Please retype every entry, keeping each one exactly as written.
-- DATASET RECORDS follows --
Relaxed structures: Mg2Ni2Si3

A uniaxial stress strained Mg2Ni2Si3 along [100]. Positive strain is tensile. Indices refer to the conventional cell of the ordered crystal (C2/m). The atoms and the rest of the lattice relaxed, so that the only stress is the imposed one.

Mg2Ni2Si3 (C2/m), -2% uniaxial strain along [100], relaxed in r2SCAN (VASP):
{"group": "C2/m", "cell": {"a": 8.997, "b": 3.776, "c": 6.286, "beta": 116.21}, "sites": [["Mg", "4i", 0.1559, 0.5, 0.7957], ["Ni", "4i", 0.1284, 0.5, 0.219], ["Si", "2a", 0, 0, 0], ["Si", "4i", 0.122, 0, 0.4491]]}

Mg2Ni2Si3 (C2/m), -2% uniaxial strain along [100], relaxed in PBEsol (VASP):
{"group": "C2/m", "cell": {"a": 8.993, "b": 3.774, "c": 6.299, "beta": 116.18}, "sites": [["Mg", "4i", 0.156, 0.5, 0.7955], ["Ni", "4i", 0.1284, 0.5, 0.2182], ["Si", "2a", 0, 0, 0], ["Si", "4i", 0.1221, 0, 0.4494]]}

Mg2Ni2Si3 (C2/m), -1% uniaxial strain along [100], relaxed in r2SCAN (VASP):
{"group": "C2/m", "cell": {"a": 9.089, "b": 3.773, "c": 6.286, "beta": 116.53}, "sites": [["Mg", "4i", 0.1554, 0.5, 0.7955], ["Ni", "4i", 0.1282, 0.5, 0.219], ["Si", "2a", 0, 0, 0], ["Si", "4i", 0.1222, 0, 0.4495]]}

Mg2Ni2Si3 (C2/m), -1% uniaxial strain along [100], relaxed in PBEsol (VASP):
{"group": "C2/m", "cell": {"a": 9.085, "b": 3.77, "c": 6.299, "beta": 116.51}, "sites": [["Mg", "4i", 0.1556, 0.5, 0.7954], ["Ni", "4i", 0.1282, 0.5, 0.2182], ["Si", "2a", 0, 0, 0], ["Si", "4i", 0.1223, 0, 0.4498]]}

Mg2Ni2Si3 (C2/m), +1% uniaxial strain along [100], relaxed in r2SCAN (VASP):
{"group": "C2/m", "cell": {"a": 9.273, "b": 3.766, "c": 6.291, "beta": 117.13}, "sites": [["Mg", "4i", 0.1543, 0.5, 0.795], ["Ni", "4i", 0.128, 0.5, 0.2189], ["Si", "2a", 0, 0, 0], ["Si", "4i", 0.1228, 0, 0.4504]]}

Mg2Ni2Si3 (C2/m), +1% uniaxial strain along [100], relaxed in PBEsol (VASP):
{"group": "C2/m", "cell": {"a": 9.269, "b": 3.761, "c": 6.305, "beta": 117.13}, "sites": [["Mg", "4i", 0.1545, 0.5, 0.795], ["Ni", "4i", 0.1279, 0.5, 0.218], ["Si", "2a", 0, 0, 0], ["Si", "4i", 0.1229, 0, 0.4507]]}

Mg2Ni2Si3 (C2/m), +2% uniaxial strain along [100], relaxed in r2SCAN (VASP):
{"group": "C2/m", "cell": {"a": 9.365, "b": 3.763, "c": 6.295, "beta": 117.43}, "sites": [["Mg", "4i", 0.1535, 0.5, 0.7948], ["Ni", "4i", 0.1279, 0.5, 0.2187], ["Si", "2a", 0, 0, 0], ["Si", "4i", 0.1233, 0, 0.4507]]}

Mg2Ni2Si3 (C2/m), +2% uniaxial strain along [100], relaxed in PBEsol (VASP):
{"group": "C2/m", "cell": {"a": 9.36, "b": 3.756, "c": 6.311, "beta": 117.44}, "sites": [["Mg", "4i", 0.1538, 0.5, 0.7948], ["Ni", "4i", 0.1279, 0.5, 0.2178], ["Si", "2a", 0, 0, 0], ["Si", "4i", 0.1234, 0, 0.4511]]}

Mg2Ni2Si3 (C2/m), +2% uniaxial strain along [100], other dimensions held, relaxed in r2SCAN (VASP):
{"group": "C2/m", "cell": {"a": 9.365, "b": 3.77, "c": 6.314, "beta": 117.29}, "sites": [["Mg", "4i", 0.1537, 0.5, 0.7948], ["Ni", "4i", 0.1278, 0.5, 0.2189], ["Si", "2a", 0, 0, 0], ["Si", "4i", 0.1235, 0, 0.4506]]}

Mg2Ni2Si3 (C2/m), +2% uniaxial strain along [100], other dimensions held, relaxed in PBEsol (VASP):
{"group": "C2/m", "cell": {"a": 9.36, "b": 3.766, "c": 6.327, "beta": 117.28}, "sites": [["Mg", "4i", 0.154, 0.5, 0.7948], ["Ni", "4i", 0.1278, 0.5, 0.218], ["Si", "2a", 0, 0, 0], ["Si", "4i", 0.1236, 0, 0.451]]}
-- DATASET RECORDS concluded --
§ ANSWER BELOW:
Relaxed structures: Mg2Ni2Si3

A uniaxial stress strained Mg2Ni2Si3 along [100]. Positive strain is tensile. Indices refer to the conventional cell of the ordered crystal (C2/m). The atoms and the rest of the lattice relaxed, so that the only stress is the imposed one.

Mg2Ni2Si3 (C2/m), -2% uniaxial strain along [100], relaxed in r2SCAN (VASP):
{"group": "C2/m", "cell": {"a": 8.997, "b": 3.776, "c": 6.286, "beta": 116.21}, "sites": [["Mg", "4i", 0.1559, 0.5, 0.7957], ["Ni", "4i", 0.1284, 0.5, 0.219], ["Si", "2a", 0, 0, 0], ["Si", "4i", 0.122, 0, 0.4491]]}

Mg2Ni2Si3 (C2/m), -2% uniaxial strain along [100], relaxed in PBEsol (VASP):
{"group": "C2/m", "cell": {"a": 8.993, "b": 3.774, "c": 6.299, "beta": 116.18}, "sites": [["Mg", "4i", 0.156, 0.5, 0.7955], ["Ni", "4i", 0.1284, 0.5, 0.2182], ["Si", "2a", 0, 0, 0], ["Si", "4i", 0.1221, 0, 0.4494]]}

Mg2Ni2Si3 (C2/m), -1% uniaxial strain along [100], relaxed in r2SCAN (VASP):
{"group": "C2/m", "cell": {"a": 9.089, "b": 3.773, "c": 6.286, "beta": 116.53}, "sites": [["Mg", "4i", 0.1554, 0.5, 0.7955], ["Ni", "4i", 0.1282, 0.5, 0.219], ["Si", "2a", 0, 0, 0], ["Si", "4i", 0.1222, 0, 0.4495]]}

Mg2Ni2Si3 (C2/m), -1% uniaxial strain along [100], relaxed in PBEsol (VASP):
{"group": "C2/m", "cell": {"a": 9.085, "b": 3.77, "c": 6.299, "beta": 116.51}, "sites": [["Mg", "4i", 0.1556, 0.5, 0.7954], ["Ni", "4i", 0.1282, 0.5, 0.2182], ["Si", "2a", 0, 0, 0], ["Si", "4i", 0.1223, 0, 0.4498]]}

Mg2Ni2Si3 (C2/m), +1% uniaxial strain along [100], relaxed in r2SCAN (VASP):
{"group": "C2/m", "cell": {"a": 9.273, "b": 3.766, "c": 6.291, "beta": 117.13}, "sites": [["Mg", "4i", 0.1543, 0.5, 0.795], ["Ni", "4i", 0.128, 0.5, 0.2189], ["Si", "2a", 0, 0, 0], ["Si", "4i", 0.1228, 0, 0.4504]]}

Mg2Ni2Si3 (C2/m), +1% uniaxial strain along [100], relaxed in PBEsol (VASP):
{"group": "C2/m", "cell": {"a": 9.269, "b": 3.761, "c": 6.305, "beta": 117.13}, "sites": [["Mg", "4i", 0.1545, 0.5, 0.795], ["Ni", "4i", 0.1279, 0.5, 0.218], ["Si", "2a", 0, 0, 0], ["Si", "4i", 0.1229, 0, 0.4507]]}

Mg2Ni2Si3 (C2/m), +2% uniaxial strain along [100], relaxed in r2SCAN (VASP):
{"group": "C2/m", "cell": {"a": 9.365, "b": 3.763, "c": 6.295, "beta": 117.43}, "sites": [["Mg", "4i", 0.1535, 0.5, 0.7948], ["Ni", "4i", 0.1279, 0.5, 0.2187], ["Si", "2a", 0, 0, 0], ["Si", "4i", 0.1233, 0, 0.4507]]}

Mg2Ni2Si3 (C2/m), +2% uniaxial strain along [100], relaxed in PBEsol (VASP):
{"group": "C2/m", "cell": {"a": 9.36, "b": 3.756, "c": 6.311, "beta": 117.44}, "sites": [["Mg", "4i", 0.1538, 0.5, 0.7948], ["Ni", "4i", 0.1279, 0.5, 0.2178], ["Si", "2a", 0, 0, 0], ["Si", "4i", 0.1234, 0, 0.4511]]}

Mg2Ni2Si3 (C2/m), +2% uniaxial strain along [100], other dimensions held, relaxed in r2SCAN (VASP):
{"group": "C2/m", "cell": {"a": 9.365, "b": 3.77, "c": 6.314, "beta": 117.29}, "sites": [["Mg", "4i", 0.1537, 0.5, 0.7948], ["Ni", "4i", 0.1278, 0.5, 0.2189], ["Si", "2a", 0, 0, 0], ["Si", "4i", 0.1235, 0, 0.4506]]}

Mg2Ni2Si3 (C2/m), +2% uniaxial strain along [100], other dimensions held, relaxed in PBEsol (VASP):
{"group": "C2/m", "cell": {"a": 9.36, "b": 3.766, "c": 6.327, "beta": 117.28}, "sites": [["Mg", "4i", 0.154, 0.5, 0.7948], ["Ni", "4i", 0.1278, 0.5, 0.218], ["Si", "2a", 0, 0, 0], ["Si", "4i", 0.1236, 0, 0.451]]}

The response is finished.